The system is, of course, "voluntary" only in an Orwellian sense — a rating system was mandated as part of the V-Chip legislation passed by Congress earlier this year, which requires that by January 1998, every new television set with a screen 13 inches or bigger be equipped with the "V- Chip," an electronic device viewers can use to block unwanted programs from reaching their screen. The TV folks — rarely models of originality — based their categories on those used by the Motion Picture Association of America, assigning age-based ratings ranging from TV-Y (appropriate for all children) to TV-M ("mature audiences" only).

You might have expected that the forces of light — in this case, a sort of Love Boat ensemble that pulls together everyone from Janet Reno to Bill Bennett — would be breaking out the bubbly right around now. After all, their triumph seems complete: Those responsible for what the crusaders variously describe as "sleaze," "sewage," "garbage," "junk" and "crapola" have been unmasked as villains, forced to admit their guilt and put in chains. Time for the gang to start child-proofing some other part of the wide, wide world! And their arch-enemies, those of us troubled by the very notion of ratings, are left shouting back at our screens: "If TV violence is so bad, why haven't the researchers who tally up all the shootings, beatings and murder become super-predators? If Popeye the Sailor Man is really a role model, why don't more kids join the Merchant Marines?"

But in a surprise ending straight out of Scooby-Doo, the watchdogs started barking and howling at the proposed system even before it was officially unveiled, complaining that it isn't specific enough about the various kinds of nastiness available on TV. "They've produced a turkey," said Sen. Joseph Lieberman (D-Conn.), self-styled standard bearer of the "revolt of the revolted." And Rep. James Moran (D-Va.), seconded the point, complaining that the industry has "proposed a toothless system that tells parents nothing about whether a show contains violence, sexual content or profanity."

Such preemptive outrage speaks volumes about the do-gooders' real aims. In truth, the argument has nothing to do with ratings, per se. Indeed, as all the press conferences and soundbites we watched on yesterday's news make clear, this children's crusade has never been about accurate labeling. The point has always been to change what actually gets broadcast through the flexing of government muscle. In simpler times, this was known as censorship.

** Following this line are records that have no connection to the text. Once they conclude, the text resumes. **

Relaxed structures from a DFT study of the etch step *In + *PH + HF(g) + NH3(g) → *In-F + *PH-H + NH3(g) (HF splitting its H-F bond over In and PH, with NH3 as the proton's relay) on InP(100)-(2×2), ending in P dimers with one H each

They can include metastable forms and reference structures, such as a clean host or a free molecule. Learned potentials proposed many of the starting structures, and made any amorphous part.

A slab (FH12In32NP40), relaxed in r2SCAN+rVV10 with the first 36 atoms held:
86
Lattice="11.7716 0 0 0 11.7716 0 0 0 30" pbc="T T F"
H 9.888 3.954 6
H 4.827 4.875 6
H 4.002 9.84 6
H 10.712 10.761 6
P 0.841 0.858 6.992
P 7.988 2.084 6.992
P 6.727 6.744 6.992
P 2.102 7.97 6.992
P 9.548 3.659 7.342
P 5.167 5.169 7.342
P 3.662 9.545 7.342
P 11.052 11.055 7.342
In 8.865 0.208 8.516
In 11.735 2.735 8.516
In 6.096 2.969 8.502
In 8.619 5.86 8.502
In 2.979 6.093 8.516
In 5.849 8.621 8.516
In 0.21 8.854 8.502
In 2.733 11.746 8.502
P 4.414 1.471 9.81
P 10.3 7.357 9.81
P 1.471 4.414 9.851
P 7.357 10.3 9.851
P 7.357 4.414 10.139
P 1.471 10.3 10.139
P 10.3 1.471 10.177
P 4.414 7.357 10.177
In 0 0 11.48
In 5.886 0 11.48
In 2.943 2.943 11.48
In 8.829 2.943 11.48
In 0 5.886 11.48
In 5.886 5.886 11.48
In 2.943 8.829 11.48
In 8.829 8.829 11.48
P 4.461 4.348 12.943
P 10.247 4.486 12.941
P 7.422 7.311 12.95
P 10.356 10.23 12.946
P 1.543 1.417 12.957
P 7.285 1.525 12.956
P 1.407 7.41 12.964
P 4.363 10.363 12.956
In 0.003 2.961 14.242
In 8.824 11.753 14.244
In 2.957 5.884 14.266
In 5.871 8.819 14.269
In 2.969 0.007 14.591
In 5.862 2.95 14.58
In 8.847 5.898 14.571
In 11.745 8.824 14.592
P 10.293 1.479 15.618
P 1.456 4.432 15.649
P 7.357 10.29 15.647
P 4.484 7.281 15.677
P 7.36 4.427 16.097
P 1.478 10.296 16.134
P 4.409 1.492 16.183
P 10.282 7.363 16.175
In 11.704 0.255 17.327
In 8.882 2.738 17.326
In 3.028 8.554 17.306
In 6.127 11.697 17.34
In 2.668 3.035 17.362
In 0.228 5.829 17.368
In 8.554 8.885 17.38
In 5.882 6.048 17.515
P 11.04 3.66 18.53
P 5.15 9.553 18.519
P 9.557 11.049 18.518
P 3.613 5.196 18.562
P 8.005 0.848 18.835
P 0.827 2.092 18.884
P 2.064 6.77 18.881
P 6.717 8.016 18.94
F 6.809 4.507 19.273
H 6.319 3.745 19.841
H 4.785 9.893 19.845
H 10.69 3.974 19.865
H 3.899 4.873 19.912
H 9.89 10.753 19.862
H 4.854 2.428 20.209
H 6.4 1.917 20.477
N 5.763 2.713 20.56
H 5.657 2.944 21.541

A slab (FH12In32NP40), relaxed in r2SCAN+rVV10 with the first 36 atoms held:
86
Lattice="11.7716 0 0 0 11.7716 0 0 0 30" pbc="T T F"
H 9.888 3.954 6
H 4.827 4.875 6
H 4.002 9.84 6
H 10.712 10.761 6
P 0.841 0.858 6.992
P 7.988 2.084 6.992
P 6.727 6.744 6.992
P 2.102 7.97 6.992
P 9.548 3.659 7.342
P 5.167 5.169 7.342
P 3.662 9.545 7.342
P 11.052 11.055 7.342
In 8.865 0.208 8.516
In 11.735 2.735 8.516
In 6.096 2.969 8.502
In 8.619 5.86 8.502
In 2.979 6.093 8.516
In 5.849 8.621 8.516
In 0.21 8.854 8.502
In 2.733 11.746 8.502
P 4.414 1.471 9.81
P 10.3 7.357 9.81
P 1.471 4.414 9.851
P 7.357 10.3 9.851
P 7.357 4.414 10.139
P 1.471 10.3 10.139
P 10.3 1.471 10.177
P 4.414 7.357 10.177
In 0 0 11.48
In 5.886 0 11.48
In 2.943 2.943 11.48
In 8.829 2.943 11.48
In 0 5.886 11.48
In 5.886 5.886 11.48
In 2.943 8.829 11.48
In 8.829 8.829 11.48
P 4.462 4.347 12.942
P 10.252 4.483 12.941
P 10.354 10.231 12.948
P 1.541 1.417 12.961
P 7.288 1.522 12.953
P 7.424 7.311 12.953
P 1.404 7.411 12.962
P 4.362 10.365 12.953
In 0.001 2.958 14.252
In 2.948 5.876 14.259
In 5.88 8.833 14.265
In 8.826 11.756 14.25
In 2.972 0.006 14.594
In 5.858 2.939 14.575
In 8.855 5.894 14.569
In 11.748 8.825 14.592
P 10.278 1.491 15.631
P 1.468 4.42 15.656
P 4.463 7.303 15.656
P 7.346 10.309 15.659
P 7.367 4.413 16.082
P 1.475 10.298 16.139
P 4.414 1.481 16.183
P 10.294 7.357 16.177
In 11.699 0.263 17.328
In 3.022 8.555 17.315
In 8.855 2.724 17.365
In 2.684 3.017 17.375
In 0.246 5.82 17.372
In 5.869 6.044 17.43
In 8.588 8.915 17.361
In 6.143 11.726 17.38
P 11.036 3.662 18.528
P 3.646 5.176 18.55
P 5.149 9.558 18.521
P 9.554 11.068 18.526
P 7.996 0.858 18.905
P 0.825 2.097 18.887
P 2.095 6.748 18.889
P 6.719 8.01 18.871
F 6.916 4.412 19.247
H 10.704 3.985 19.867
H 3.953 4.83 19.889
H 4.803 9.867 19.859
H 9.903 10.74 19.858
H 6.887 4.875 20.187
H 6.668 6.594 21.034
N 6.819 5.641 21.371
H 7.676 5.628 21.91
H 6.055 5.384 21.984

A slab (FH12In32NP40), relaxed in r2SCAN+rVV10 with the first 36 atoms held:
86
Lattice="11.7716 0 0 0 11.7716 0 0 0 30" pbc="T T F"
H 9.888 3.954 6
H 4.827 4.875 6
H 4.002 9.84 6
H 10.712 10.761 6
P 0.841 0.858 6.992
P 7.988 2.084 6.992
P 6.727 6.744 6.992
P 2.102 7.97 6.992
P 9.548 3.659 7.342
P 5.167 5.169 7.342
P 3.662 9.545 7.342
P 11.052 11.055 7.342
In 8.865 0.208 8.516
In 11.735 2.735 8.516
In 6.096 2.969 8.502
In 8.619 5.86 8.502
In 2.979 6.093 8.516
In 5.849 8.621 8.516
In 0.21 8.854 8.502
In 2.733 11.746 8.502
P 4.414 1.471 9.81
P 10.3 7.357 9.81
P 1.471 4.414 9.851
P 7.357 10.3 9.851
P 7.357 4.414 10.139
P 1.471 10.3 10.139
P 10.3 1.471 10.177
P 4.414 7.357 10.177
In 0 0 11.48
In 5.886 0 11.48
In 2.943 2.943 11.48
In 8.829 2.943 11.48
In 0 5.886 11.48
In 5.886 5.886 11.48
In 2.943 8.829 11.48
In 8.829 8.829 11.48
P 1.533 1.427 12.95
P 4.455 4.357 12.942
P 7.429 7.299 12.95
P 10.359 10.227 12.94
P 4.354 10.377 12.946
P 7.278 1.532 12.957
P 10.261 4.478 12.96
P 1.405 7.402 12.969
In 5.884 8.839 14.227
In 8.828 11.759 14.224
In 0.057 2.998 14.283
In 2.906 5.835 14.286
In 2.957 0.025 14.579
In 5.834 2.944 14.58
In 8.856 5.894 14.585
In 11.743 8.822 14.591
P 10.302 1.486 15.587
P 4.397 7.368 15.606
P 7.393 10.262 15.625
P 1.585 4.31 15.763
P 7.322 4.438 16.117
P 1.455 10.327 16.13
P 4.394 1.48 16.167
P 10.313 7.343 16.18
In 11.682 0.28 17.33
In 8.887 2.733 17.273
In 0.285 5.794 17.34
In 5.785 6.154 17.345
In 2.987 8.595 17.321
In 6.106 11.672 17.259
In 8.576 8.868 17.376
In 2.796 2.932 17.678
P 10.985 3.691 18.518
P 5.155 9.55 18.5
P 9.544 11.049 18.519
P 3.648 5.256 18.599
P 7.972 0.836 18.745
P 0.709 2.1 18.944
P 2.065 6.798 18.892
P 6.707 7.987 18.889
H 4.079 0.993 19.643
N 4.016 2.007 19.661
H 10.586 4.019 19.836
H 4.825 9.902 19.832
H 4.951 2.366 19.855
H 4.058 5.061 19.941
H 9.855 10.787 19.874
H 7.281 2.248 20.157
F 6.744 2.999 20.417
H 3.429 2.246 20.455

A slab (FH9In32P40), relaxed in r2SCAN+rVV10 with the first 36 atoms held:
82
Lattice="11.7716 0 0 0 11.7716 0 0 0 30" pbc="T T F"
H 9.888 3.954 6
H 4.827 4.875 6
H 4.002 9.84 6
H 10.712 10.761 6
P 0.841 0.858 6.992
P 7.988 2.084 6.992
P 6.727 6.744 6.992
P 2.102 7.97 6.992
P 9.548 3.659 7.342
P 5.166 5.169 7.342
P 3.662 9.545 7.342
P 11.052 11.055 7.342
In 8.865 0.208 8.516
In 11.735 2.735 8.516
In 6.096 2.969 8.502
In 8.619 5.86 8.502
In 2.979 6.094 8.516
In 5.849 8.621 8.516
In 0.21 8.854 8.502
In 2.733 11.746 8.502
P 4.414 1.472 9.81
P 10.3 7.357 9.81
P 1.472 4.414 9.851
P 7.357 10.3 9.851
P 7.357 4.414 10.14
P 1.472 10.3 10.14
P 10.3 1.472 10.177
P 4.414 7.357 10.177
In 0 0 11.48
In 5.886 0 11.48
In 2.943 2.943 11.48
In 8.829 2.943 11.48
In 0 5.886 11.48
In 5.886 5.886 11.48
In 2.943 8.829 11.48
In 8.829 8.829 11.48
P 10.276 4.468 12.948
P 10.348 10.236 12.941
P 4.369 10.352 12.947
P 1.529 1.45 12.966
P 7.301 1.511 12.95
P 4.472 4.34 12.96
P 7.391 7.317 12.962
P 1.39 7.422 12.952
In 2.924 5.873 14.23
In 0.049 3.012 14.324
In 5.843 8.817 14.311
In 8.825 11.745 14.265
In 2.969 0.011 14.547
In 8.854 5.89 14.531
In 5.879 2.908 14.582
In 11.732 8.838 14.59
P 10.328 1.467 15.624
P 4.316 7.341 15.704
P 7.353 10.277 15.671
P 1.493 4.517 15.76
P 4.454 1.413 16.148
P 7.43 4.361 16.078
P 10.246 7.357 16.116
P 1.473 10.344 16.08
In 5.837 6.014 17.219
In 11.756 0.274 17.348
In 2.817 3.027 17.302
In 8.95 2.671 17.366
In 0.179 5.925 17.44
In 2.914 8.64 17.41
In 8.557 8.847 17.376
In 6.156 11.663 17.404
F 4.381 4.488 17.818
P 9.587 11.022 18.523
P 11.116 3.673 18.553
P 5.146 9.473 18.554
P 8.032 0.817 18.902
P 0.948 2.15 18.867
P 6.659 7.854 18.85
P 1.333 7.513 19.029
H 3.915 6.534 19.76
H 10.778 3.948 19.9
H 4.844 9.764 19.906
H 9.929 10.699 19.858
P 2.626 5.988 20.015
H 2.564 6.556 21.317

A slab (FH9In32P40), relaxed in r2SCAN+rVV10 with the first 36 atoms held:
82
Lattice="11.7716 0 0 0 11.7716 0 0 0 30" pbc="T T F"
H 9.888 3.954 6
H 4.827 4.875 6
H 4.002 9.84 6
H 10.712 10.761 6
P 0.841 0.858 6.992
P 7.988 2.084 6.992
P 6.727 6.744 6.992
P 2.102 7.97 6.992
P 9.548 3.659 7.342
P 5.167 5.169 7.342
P 3.662 9.545 7.342
P 11.052 11.055 7.342
In 8.865 0.208 8.516
In 11.735 2.735 8.516
In 6.096 2.969 8.502
In 8.619 5.86 8.502
In 2.979 6.093 8.516
In 5.849 8.621 8.516
In 0.21 8.854 8.502
In 2.733 11.746 8.502
P 4.414 1.471 9.81
P 10.3 7.357 9.81
P 1.471 4.414 9.851
P 7.357 10.3 9.851
P 7.357 4.414 10.139
P 1.471 10.3 10.139
P 10.3 1.471 10.177
P 4.414 7.357 10.177
In 0 0 11.48
In 5.886 0 11.48
In 2.943 2.943 11.48
In 8.829 2.943 11.48
In 0 5.886 11.48
In 5.886 5.886 11.48
In 2.943 8.829 11.48
In 8.829 8.829 11.48
P 10.299 4.45 12.94
P 7.389 7.323 12.95
P 10.349 10.236 12.938
P 1.543 1.432 12.972
P 7.287 1.52 12.954
P 4.475 4.334 12.956
P 1.393 7.42 12.952
P 4.352 10.37 12.956
In 2.923 5.862 14.223
In 8.818 11.748 14.249
In 0.07 2.989 14.327
In 5.842 8.832 14.29
In 8.868 5.885 14.48
In 2.978 0.027 14.605
In 5.852 2.899 14.609
In 11.743 8.846 14.583
P 10.337 1.444 15.611
P 4.355 7.314 15.673
P 7.328 10.303 15.66
P 1.495 4.509 15.76
P 7.48 4.356 16.021
P 10.2 7.392 16.079
P 1.482 10.302 16.119
P 4.392 1.485 16.221
In 5.949 6.042 17.162
In 11.745 0.253 17.347
In 8.942 2.655 17.337
In 0.09 5.921 17.34
In 2.942 8.556 17.392
In 8.529 8.882 17.369
In 6.115 11.698 17.379
In 2.808 3.202 17.491
F 4.665 4.414 17.756
P 11.081 3.663 18.534
P 5.139 9.472 18.527
P 9.559 11.031 18.518
P 6.662 7.863 18.846
P 8.004 0.826 18.881
P 0.881 2.117 18.88
P 1.426 7.292 19.014
P 2.54 5.438 19.472
H 10.712 3.967 19.866
H 4.826 9.757 19.878
H 9.889 10.706 19.856
H 3.753 5.907 20.036
H 1.916 5.112 20.702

Despite occasional protestations to the contrary, the backers of V-Chip and ratings legislation have been pretty up front on this point. Rep. Edward Markey (D-Mass.), the original sponsor of the TV laws, once told the Los Angeles Times, "You know what, [labeling shows for sex, violence and profanity] does have the potential of changing the economics of programming." Other ratings proponents have been blunter still. In 1993, Janet Reno told a Senate panel that if the entertainment industry didn't voluntarily reduce the amount of violence on TV, "government action will be imperative." Former Sen. Paul Simon (D-Ill.) has pronounced: "Labeling violence is not a substitute for reducing the amount of violent programs on television."

To date, it has been pretty difficult to fight the anti-TV crowd with the old slippery slope argument: "First they came for the Power Rangers…" But perhaps the do-gooders' own argument will change all that. Their out-of-hand dismissal of the industry's ratings suggests what's really at stake. "If you look up conflict of interest in the dictionary, you will see that it is defined as letting TV producers rate their own shows," Markey told Time Magazine in disgust, implying that someone else — an "expert" panel? the government? Markey himself? — should get the job.

Maybe we'll have one of those deus ex machina endings that TV specializes in, and viewers themselves will decide to think about the programming problem. At the very least, a few of them may turn to their own Webster's, where they'll find a better definition of the word "voluntary" than the one that's been bandied about so loosely in the halls of power. At any rate, the debate's not over yet, and the next few episodes should make for some real must-see TV.